Logstash CSV: Import & Parse Your Data [Hands-on Examples]
August 12, 2020
The CSV file format is widely used across the business and engineering world as a common file for data exchange. The basic concepts of it are fairly simple, but unlike JSON which is more standardized, you’re likely to encounter various flavors of CSV data. This lesson will prepare you to understand how to import and parse CSV using Logstash before being indexed into Elasticsearch.
What is a CSV?
CSV, short for Comma Separated Format, is a popular file format that stores tabular data and is used by spreadsheet software like Microsoft Excel and Google Sheets.
Here’s a quick rundown of the general rules for the CSV format:
The delimiter sets the boundaries between lists of items in the file. The name CSV stands for comma-separated values because these files mostly use commas as the delimiter.
CSV organizes data into the same number of items per row, so that every row has the same number of items, even if some of those are empty. This enables a program to reliably parse each item or quickly search across an entire column, instead of row-by-row.
Each row in the file is separated by a newline character.
Column headers, which describe each column’s data, will typically appear as the first row in the CSV file, but it’s an optional row. All other rows that follow include the actual data.
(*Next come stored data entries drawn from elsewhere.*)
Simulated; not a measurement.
{"formula": "FeIrAs4", "space_group": "P2/m", "property": "altermagnetism and spin splitting", "method": {"name": "r²SCAN", "program": "dft", "known_error": "Its classing of a given order agreed with a second analysis for all 137 antiferromagnets in our tests, so it is as sure as the calculated order and structure."}, "notes": ["The values leave out spin–orbit coupling.", "The remaining notes are on the crystal's structure and ground state.", "r²SCAN puts the magnetic metals Cr, Fe and Co too low in energy beside many of their compounds, so one that has been made can seem unstable, most of all where that element is among its competing phases.", "r²SCAN can give a metal moments that are too large, or that the real one lacks, and can choose the wrong order."], "caution": "The crystal's structure or ground state is in some doubt; see the notes after the results.", "structure": {"cell": {"a": 5.251, "b": 3.098, "c": 6.053, "beta": 89.97}, "sites": [["Fe", "1a", 0, 0, 0], ["Ir", "1h", 0.5, 0.5, 0.5], ["As", "2m", 0.1677, 0, 0.6434], ["As", "2n", 0.312, 0.5, 0.1244]], "relaxed_in": "r²SCAN", "starting_structure": "a calculated one, made by putting other elements into a structure from the Materials Project or the Crystallography Open Database and relaxing it with the learned potential PET-OMat"}, "values": {"is_altermagnet": false, "largest_spin_moment_within_a_sphere_μB": 0.93}, "ground_state": {"method": "r²SCAN", "program": "dft", "energy_above_hull_meV_per_atom": 68, "magnetic_order": "antiferromagnetic", "kind_of_order_is_decided_in_this_method": false}, "notes_on_the_results": {"notes": ["In the calculated order, spins are parallel out to 3.10 Å, and opposed in all of the Fe–Fe pairs at 5.25 Å and in all at 6.05 Å. The real crystal's pattern can be another.", "It isn't an altermagnet, since a translation takes one spin's atoms to the other's, which makes the two spins' bands the same at every k-point. None of the orders that were searched is one.", "The remaining notes are on the crystal's structure and ground state.", "The magnetic order is undecided, since the lowest states are too close to rank with confidence."]}}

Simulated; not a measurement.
{"formula": "Sr3Ti2O5F4", "space_group": "I4/mmm", "property": "effective masses", "method": {"name": "r²SCAN without spin–orbit coupling or phonons, as the bare bands' conductivity masses, averaged over each edge's carriers at 300 K", "program": "The DFT code and BoltzTraP2 26.3.1", "known_error": "In our tests against HSE06 with spin–orbit coupling, r²SCAN's mean masses were 8% off for the electrons of 12 semiconductors and 13% off for the holes of nine, which were mostly too light."}, "notes": ["A carrier's mass is the harmonic mean over directions.", "The distance to the next band is the least at one k-point, among the states within 0.1 eV of the edge.", "Values are capped at 50 mₑ. A heavier mass is only rough, and the interpolation's noise can make it far too light.", "Coordinates of k are in the reciprocal axes of the conventional cell.", "The remaining notes are on the crystal's structure and ground state.", "The gap in r²SCAN is typically 20 to 30% too narrow, by our tests."], "values": {"electron_mass_mₑ": 0.65, "electron_masses_by_direction_mₑ": {"in the ab plane": 0.44, "along c": "over 50"}, "electron_density_of_states_mass_mₑ": 1.4, "effective_density_of_conduction_states_at_300_K_per_cm3": 4.1e+19, "conduction_bottom_at": "Γ", "distance_to_the_next_conduction_band_eV": 0.04, "hole_mass_mₑ": 1.5, "hole_masses_by_direction_mₑ": {"in the ab plane": 0.97, "along c": "over 50"}, "hole_density_of_states_mass_mₑ": 2.6, "effective_density_of_valence_states_at_300_K_per_cm3": 1.1e+20, "valence_top_at": "zone-boundary point k = (0.5, 0.5, 0.5)", "distance_to_the_next_valence_band_eV": 0.02}, "structure": {"cell": {"a": 3.889, "c": 23.201}, "sites": [["Sr", "2a", 0, 0, 0], ["Sr", "4e", 0, 0, 0.186], ["Ti", "4e", 0, 0, 0.4174], ["O", "2b", 0, 0, 0.5], ["O", "8g", 0, 0.5, 0.0846], ["F", "4d", 0, 0.5, 0.25], ["F", "4e", 0, 0, 0.3329]], "relaxed_in": "r²SCAN", "starting_structure": "a calculated one from the Open Quantum Materials Database"}, "ground_state": {"method": "r²SCAN", "program": "dft", "energy_above_hull_meV_per_atom": 53, "magnetic_order": "none"}, "notes_on_the_results": {"notes": ["Electrons, whose edge lies at Γ: 0.44 mₑ in the ab plane and 2500 along c, with a harmonic mean of 0.65. Their density-of-states mass, with all bands and valleys, is 1.38 mₑ. At the edge's own wavevector, the next band lies 0.09 eV higher. Among the states within 0.1 eV of the edge, that vertical distance falls to about 0.04 eV.", "Holes, whose edge lies at the zone-boundary point k = (0.5, 0.5, 0.5): 0.97 mₑ in the ab plane and over 16000 along c, with a harmonic mean of 1.45. Their density-of-states mass, with all bands and valleys, is 2.60 mₑ. At the edge's own wavevector, the next band lies 0.04 eV lower. Among the states within 0.1 eV of the edge, that vertical distance falls to about 0.02 eV."]}, "run_times": {"this_property": ["r²SCAN single point with band energies, 2 runs (14 atoms, 49 k-points): 3 s (bands at 2 k-points) and 6 s (bands at 40 k-points) on 4 vCPUs (AMD EPYC).", "r²SCAN single point with band energies, 5 runs (14 atoms, 49 k-points): from 7 s (bands at 187 k-points) to 18 s (bands at 246 k-points) on 16 vCPUs, summing to 56 s.", "BoltzTraP2, band interpolation and Boltzmann transport (14 atoms, 6 bands, 685 irreducible k-points): 14 s on 4 vCPUs (AMD EPYC).", "Together these used 16 vCPU-minutes."]}}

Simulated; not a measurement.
{"formula": "LiGaSe2", "space_group": "Pna2_1", "property": "relaxed structure and ground state", "method": {"name": "PBE+D3", "program": "dft", "in_general": "The crystal is relaxed with density functional theory in a plane-wave PAW code, using PBE+D3, with spin. That is PBE, a GGA functional, with the D3(BJ) correction for dispersion forces. DFT starts from a learned potential's guess (PET-MAD or PET-OMat) where that lies near the starting structure, and from the starting structure too where the guess goes far. A few collinear magnetic orders are tried wherever a moment survives, and the relaxation keeps the starting symmetry unless such an order lowers it. All this is at 0 K, for perfectly ordered crystals, without zero-point energy, spin–orbit coupling or a Hubbard U."}, "values": {"volume_Å3_per_atom": 22.85, "density_g_per_cm3": 4.26, "formation_energy_eV_per_atom": -0.904, "band_gap_eV": 2.23, "least_direct_gap_eV": 2.23, "magnetic_order": "none"}, "structure": {"cell": {"a": 6.843, "b": 8.162, "c": 6.546}, "sites": [["Li", "4a", 0.0879, 0.1214, 0], ["Ga", "4a", 0.075, 0.6258, 0.0027], ["Se", "4a", 0.07, 0.6228, 0.3736], ["Se", "4a", 0.09, 0.1304, 0.3819]], "relaxed_in": "PBE+D3", "starting_structure": "a measured one from the Crystallography Open Database", "before_relaxation": {"space_group": "Pna2_1", "cell": {"a": 6.832, "b": 8.237, "c": 6.535}, "sites": [["Li", "4a", 0.09, 0.122, 0], ["Ga", "4a", 0.073, 0.6259, 0.0049], ["Se", "4a", 0.0661, 0.6186, 0.3727], ["Se", "4a", 0.0936, 0.1348, 0.3884]]}}, "measured": ["Measured at an unlisted temperature: a = 6.832 Å, b = 8.237 Å and c = 6.535 Å (Isaenko et al., Crystal Research and Technology 38, 379, 2003; COD 1531591). The relaxed volume is 0.6% smaller. In the measured cell, the relaxed fractional coordinates put every atom within 0.06 Å of its measured place."], "notes_on_the_results": {"notes": ["Relaxed LiGaSe₂: space group Pna2_1, 16 atoms in the primitive cell, 22.85 Å³ per atom, 4.26 g/cm³", "Neighbours: Li has 4 Se at 2.48 to 2.51 Å [LiSe₄ tetrahedron]. Ga has 4 Se (1 at 2.41, 1 at 2.42 and 2 at 2.43 Å) [GaSe₄ tetrahedron]. Se1 has 2 Ga at 2.41 and 2.43 Å and 2 Li at 2.48 and 2.49 Å. Se2 has 2 Ga at 2.42 and 2.43 Å and 2 Li at 2.50 and 2.51 Å. The shortest Li–Ga distance is 3.90 Å and Ga–Ga 3.98 Å.", "Formation energy: −0.904 eV per atom, from bcc Li (space group Im-3m), α-Ga (space group Cmce) and trigonal Se (space group P3_121).", "Magnetism: no moments survive from a start with parallel spins.", "Band gap (PBE+D3): 2.23 eV, direct, at Γ."]}, "run_times": {"this_calculation": ["PBE+D3 single point, 2 runs (16 atoms): 50 s (36 k-points, spin-polarised) and 52 s (120 k-points) on 4 vCPUs (AMD EPYC).", "PBE+D3 relaxation (16 atoms, 36 k-points, 6 steps): 38 s on 4 vCPUs (AMD EPYC).", "PBE+D3 single point with band energies (16 atoms, 36 k-points, bands at 66 k-points): 9 s on 16 vCPUs (AMD EPYC).", "PBE+D3 single point with band energies (16 atoms, 36 k-points, bands at 4 k-points): 24 s on 4 vCPUs (AMD EPYC).", "s-dftd3, D3 dispersion energies at several volumes (16 atoms): 1 s on 4 vCPUs (AMD EPYC).", "Together these used 13 vCPU-minutes."]}}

Some parts like the header rows are optional, and while many CSVs use commas to separate the items contained in the file, in reality, this separator can be any character, so the same parsing configuration may not work for all CSV files.
Let’s take a look at some sample CSV data: name,age,gender,country
The first row here is the “header row” and defines the names of the fields. The following rows display the actual values of those header row fields.
A program that processes this CSV data will associate the first field of “name” with the first value on every subsequent row after the header. In other words, John, Basil and Bella would all be associated with the “name” field.
This process of interpreting data, extracting values and converting them in the process to another format, is usually called parsing.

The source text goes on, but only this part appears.